# Work to be completed:
Give again, word for word, every line below from the one that has "formula, symmetry, case, experimental" through the one that has "atom 26.4 Å³/atom", both included, and no others.

# Data to use:
Computed values

formula, symmetry, case, experimental value, method, remark, result
In2Bi(11-20), "P-6m2, #187", 8.1 Å slab, -, LDA, -, E_vac − EF 3.95 eV
Ti2Ag, "I4/mmm, #139", -, -, GGA-PBEsol, -, DOS near EF (about ±0.4 eV) 0.761 states/eV per atom
CaBe2Ge2, P4/nmm, -, -, r²SCAN+D3(BJ), doubtful: it includes the strain energy of another functional's geometry, E_f -0.31 eV per atom
Cd8Zn4Se3S5Te4, "P1, #1", -, -, GGA-PBEsol, -, average volume per atom 26.4 Å³/atom
ordered SnS1.5Se0.5, "Cm, #8", "sheet, thickness 1 layer", -, LDA, -, calculated bandgap energy 1.04 eV
Ca2AuN, "P2_1/m, #11", "O_{N} defect, site fraction 1/8", -, GGA-PBEsol, -, calculated HOMO-LUMO gap 0.000 eV
chalcopyrite MgGeAs2, -, -, -, revPBE+D3(BJ), -, E_f -0.18 eV per atom
α-Si3N4, -, "V_{Si}^{0} defect (site 2 of 2), supercell size: 28 atoms", -, GGA-PBEsol, -, total spin magnetic moment of the cell 4 μB
MgAl2, -, "(11-20) film, film thickness ~7 Å, {110}-oriented with respect to the parent cubic axes, In in place of the outermost Al", -, PW91, doubtful, DOS near EF (about ±0.2 eV) 0.498 states/eV per atom
TiGeSi, F222, -, -, GGA-PBEsol, -, DOS near EF (about ±0.2 eV) 0.375 states/eV per atom
GeBiSbSe4, -, "Sn_{Sb} defect in a sheet, site fraction 1/4", -, GGA-PBEsol, "doubtful: the moment doesn't fit the electron count, so bands are partly filled on this k-mesh", calculated HOMO-LUMO gap 0.000 eV
FeCr2S4, "I4_1/amd, #141", "Ti_{Cr} defect, site fraction 1/8", -, rev-vdW-DF2, -, DOS near EF (about ±0.4 eV) 0.597 states/eV per atom; spin polarization near the Fermi level 59.89 %; total spin magnetic moment of the cell 5.985 μB; largest atomic spin magnetic moment 2.667 μB
Cd2Hg2SeTe3, R3m, "(11-20) surface, 6.9 Å film", -, PBE+D3(BJ), -, E_vac − E_CBM 3.98 eV
Cd3S2Se, "Cm, #8", "V_{Cd}^{0} defect (site 5 of 6), supercell size: 36 atoms", -, r²SCAN, "doubtful: the moment doesn't fit the electron count, so bands are partly filled on this k-mesh", total spin magnetic moment of the cell 1.009 μB; largest atomic spin magnetic moment 0.178 μB
wurtzite ZnSe, "P6_3mc, #186", "As_{Se} defect, 12.5% As doping", "undoped ZnSe (wurtzite, P63mc): band gap 2.8 eV", AM05, -, calculated widest band gap in the vicinity of the Fermi level 1.323 eV; calculated HOMO-LUMO gap 0.000 eV
InTe, "R3m, #160", -, InTe (Fm-3m): volume 29.22 Å³/atom (diffraction), PBE+D3(BJ), -, average volume per atom 35.2 Å³/atom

# Response:
formula, symmetry, case, experimental value, method, remark, result
In2Bi(11-20), "P-6m2, #187", 8.1 Å slab, -, LDA, -, E_vac − EF 3.95 eV
Ti2Ag, "I4/mmm, #139", -, -, GGA-PBEsol, -, DOS near EF (about ±0.4 eV) 0.761 states/eV per atom
CaBe2Ge2, P4/nmm, -, -, r²SCAN+D3(BJ), doubtful: it includes the strain energy of another functional's geometry, E_f -0.31 eV per atom
Cd8Zn4Se3S5Te4, "P1, #1", -, -, GGA-PBEsol, -, average volume per atom 26.4 Å³/atom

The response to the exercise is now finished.